Healing, Truth, Trust

Although my study leave was for the month of October, it was important for me to be part of our Missions Peace and Justice Weekend October 27-28.  As part of our Sunday morning worship, I was asked to give witness to the weekend, and decided to post my notes here as well.

This shows how the pole will be carved with a bear and star at the top followed by a woman wearing a blanket that speaks of comfort.

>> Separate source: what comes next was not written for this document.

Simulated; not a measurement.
{"formula": "SnTa2O6", "space_group": "C2/c", "property": "barrier to an ion's migration", "of": {"ion": "Sn", "charge": 2, "mechanism": "interstitial", "path": "the easiest"}, "method": {"name": "r²SCAN in a supercell, on paths from nudged elastic bands in the learned potential PET-MAD", "program": "The DFT code, with UPET 0.3.1 and ASE 3.30 for the paths", "known_error": "For insulators' own interstitials we have compared only four barriers with measurements, and plain r²SCAN was 0.2 to 0.4 eV too low for F in three fluorites, and 0.06 for Ag in AgBr."}, "notes": ["The barrier is the least energy, above the lowest form of one isolated interstitial, at which the hops that were found join into an endless path. The energy to make the interstitial, its binding to other defects, and zero-point motion are left out.", "The potential's own values and the hops' lengths come from structures that the learned potential PET-MAD relaxed and DFT didn't. The potential was trained on r²SCAN, and has no notion of charge.", "Within one search, any second potential only recalculates the energies, with no atom moved, and its figures aren't given here.", "Fixed settings of the search for hops, unless a run says otherwise: BFGS relaxes the defect's forms to 0.015 eV/Å or for 150 steps, whichever comes first. A band starts with 5 to 9 images between its ends, and has springs of 1 eV/Å² and the improved tangent. FIRE moves it to 0.3 eV/Å or for 25 steps, and then, with its top image climbing and looser limits for the others, to 0.04 eV/Å or for 80 steps. A band that passes a resting place is split there. A top image that hasn't settled is then moved on its own, by BFGS. A hop is given up if its ends relax to other places, if over 0.12 eV/Å is left on its top image, or if an atom jumps over 2.2 Å between images. In a larger cell BFGS relaxes each form and saddle to 0.01 eV/Å or for 110 steps, with a saddle kept from moving along its band. Any band still running 120 minutes into the search is stopped, and so is any relaxation at 180 minutes.", "Fixed settings of DFT's correction of a hop: it takes up to 10 quasi-Newton steps, which start from the potential's force constants and move no atom over 0.2 Å. They end once the next is predicted to change the energy by under 0.02 eV, or 0.06 after the last that is allowed, and that change is added. A saddle whose first forces reach 0.15 eV/Å (rms) is also tested by a step off it, if any step is left.", "The values leave out spin–orbit coupling.", "The remaining notes are on the crystal's structure and ground state.", "The gap in r²SCAN is typically 20 to 30% too narrow, by our tests."], "caution": "Some of these results are doubtful; see the notes after them.", "structure": {"cell": {"a": 17.264, "b": 4.87, "c": 5.556, "beta": 91.38}, "sites": [["Sn", "4e", 0, 0.2289, 0.25], ["Ta", "8f", 0.1699, 0.2434, 0.6635], ["O", "8f", 0.073, 0.08, 0.5945], ["O", "8f", 0.1442, 0.4594, 0.928], ["O", "8f", 0.2188, 0.062, 0.3515]], "relaxed_in": "r²SCAN", "starting_structure": "a calculated one from the Materials Project"}, "values": {"barrier_eV": 0.82, "path_crosses_the_crystal": "along c", "hops_calculated_in_DFT": [{"between": "two like forms of the interstitial", "atoms_move_by_Å": [2.1, 1.45, 1.45], "saddle_above_the_lowest_form_eV": 0.82}], "neighbours_of_the_ion_that_moves_farthest": {"at_the_limiting_saddle": "4 O at 2.38 to 2.60 Å, 3 more O at 3.01 to 3.21 Å and 4 Ta at 3.30 to 3.85 Å", "nearest_other_atom_there": "Sn at 2.88 Å", "nearest_O_there_had_they_not_moved": "2.44 to 2.64 Å"}, "by_the_learned_potential_alone": {"barrier_without_size_correction_eV": null, "energies_along_the_limiting_hop_without_size_correction_eV": [0.0, 0.38, 0.81, 0.91, 0.86, 0.42, 0.02], "limiting_hop_bows_by_Å": 0.1}}, "ground_state": {"method": "r²SCAN", "program": "dft", "energy_above_hull_meV_per_atom": 0, "magnetic_order": "none"}, "notes_on_the_results": {"notes": ["The supercell has 108 atoms and repeats every 11.1 Å, with the crystal's lattice held. The interstitial is made by adding Sn²⁺, against a uniform background charge, so no polaron goes with it.", "As the potential relaxes it in this supercell, without DFT, the interstitial is a pair of Sn atoms 2.85 Å apart, in place of one on a site of Sn.", "The barrier isn't corrected for the strain between the defect and its periodic copies, which is often worth 0.1 eV. The potential's correction, from a cell of 324 atoms (15.7 Å), wasn't applied, since its energies, on structures that it relaxed and DFT didn't, shift there against each other by up to 0.17 eV, which is more than strain would explain, so the cell's size may matter more than usual. By a sum over point charges, the charge's interaction with its copies makes the barrier too high by about 0.8 eV divided by the static permittivity, which wasn't calculated.", "On the potential's interstitial and saddle, r²SCAN found forces of 0.18 eV/Å (rms). Relaxing them in r²SCAN moved atoms by up to 0.06 Å. That took 2 steps for the interstitial and 1 step for the saddle.", "No barrier is given for all three directions, since the search in the learned potential found no path in all three directions among the hops of up to 6.3 Å that it screened. Longer hops, and paths by way of any but the lowest few resting places, weren't tried.", "The potential's own barrier has no value, since the top of a hop that may decide the barrier changes from 0.91 to 1.08 eV between supercells of 108 and 324 atoms. Taken as they stand, its energies give 0.91 eV in this supercell.", "The search follows a limited number of forms and hops, and can miss a lower path. Of 5 candidate hops, all were followed to a saddle, and 1 of those proved to be several hops in a row.", "The remaining notes are on the crystal's structure and ground state.", "The crystal's relaxation began in space group Cc with 18 atoms in the primitive cell, and ended within 0.03 Å of the higher symmetry of space group C2/c."]}, "run_times": {"this_property": ["The learned potential PET-MAD, relaxations and nudged elastic bands for an interstitial's hops (109 atoms, at least 5 paths, minima and saddles relaxed again with 325 atoms): 31 min on 16 vCPUs (AMD EPYC).", "The learned potential PET-MAD, finite-difference Hessian to precondition DFT's steps, 2 runs (109 atoms): 89 s to 2.7 min each on 4 vCPUs.", "r²SCAN single point, 5 runs (109 atoms, 1 k-point, charged cell): 34 to 89 s each on 4 vCPUs, summing to 5.8 min.", "Together these used 9.0 vCPU-hours."]}}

Every Sunday is special in its own way, and this last Sunday was especially notable in focusing on “healing, truth, trust”:

  • These words were on the banner above the Residential School Healing Pole brought to us by Isadore Charters and Don Klaassen
  • and they were more than just words as we tried to live them out—as we heard from several guests, as we shared our own stories, wrote on a graffiti wall, carved together, ate together, played together, worshiped and prayed together.

There was so much that happened this weekend that can’t be shared in just a few moments, but here are a few highlights:

  • on Saturday evening, Isadore shared his story of being separated from his family at a young age and taken to a residential school and his journey of healing since then; how he and Don first met and how their relationship has grown. Thank you, Isadore and Don, for sharing your story together and for being such a wonderful example of mutual respect and friendship.
  • we were also glad to welcome Lynn Ned from Spirit Bear Center, to hear again about her work with aboriginal young women and the invitation for us to be involved. The need is great as present funding does not cover program costs, but if 100 people could give $20/month that would be a huge help. Also needed are people who can share their time and skills such as knitting or other crafts. For more information and to volunteer, contact lynn@spirtbearcenter.ca.  Thank you, Lynn, for your persistence in this work and for taking the time to share with us.
  • on Sunday morning, we had an intergenerational time in the gym followed by worship in the sanctuary. At both we were welcomed with drumming and song by Dawn and Carman McKay. As part of this, Carman said that he thinks of all of us as Sto:lo (“people of the river”) because we live in the same community by the river and contribute. “You are all Sto:lo,” he said. Thank you, Carman and Dawn for your presence with us, and for such gracious words of blessing. In return, I explained that the name of our church is Emmanuel, which means God with us—those are also words of blessing not only for the members of the church but also for all of us as a wider community: God is with us.
  • For the children’s story and main message of the morning, Don and Isadore re-enacted the story of the Good Samaritan with the help of a life-size puppet. The good news of Jesus is not only for our head and our hearts, but meant to be expressed by our hands and feet, by the way we live. That can happen in many different practical ways: by caring for those who have been abused (like the good Samaritan in the story), by sharing words of welcome and respect as we tried to do over the weekend, by sharing our stories, by acting in ways that promote healing, truth, and trust.
  • Thank you to Brander McDonald, indigenous relations coordinator for Mennonite Church BC for your strong support and presence. To help us move beyond this one weekend, Brander will lead a workshop Nov. 24 on First Nations worldview and the work of relationship bridge building. If you’re interested, please pre-register through the church office@emmanuelmennonite.com

At one point over the weekend, Don asked Isadore, “How do you feel when people carve with you? What’s that like?” Isadore answered, “When people carve on the pole with me, it feels like they are part of my healing journey.” As we spent time together over the weekend, and as people shared their stories during the intergenerational Sunday school time, it was very clear that we are all on a healing journey.  Isadore, thank you again for sharing your journey with us. May God continue to lead all of us in healing, truth, and trust.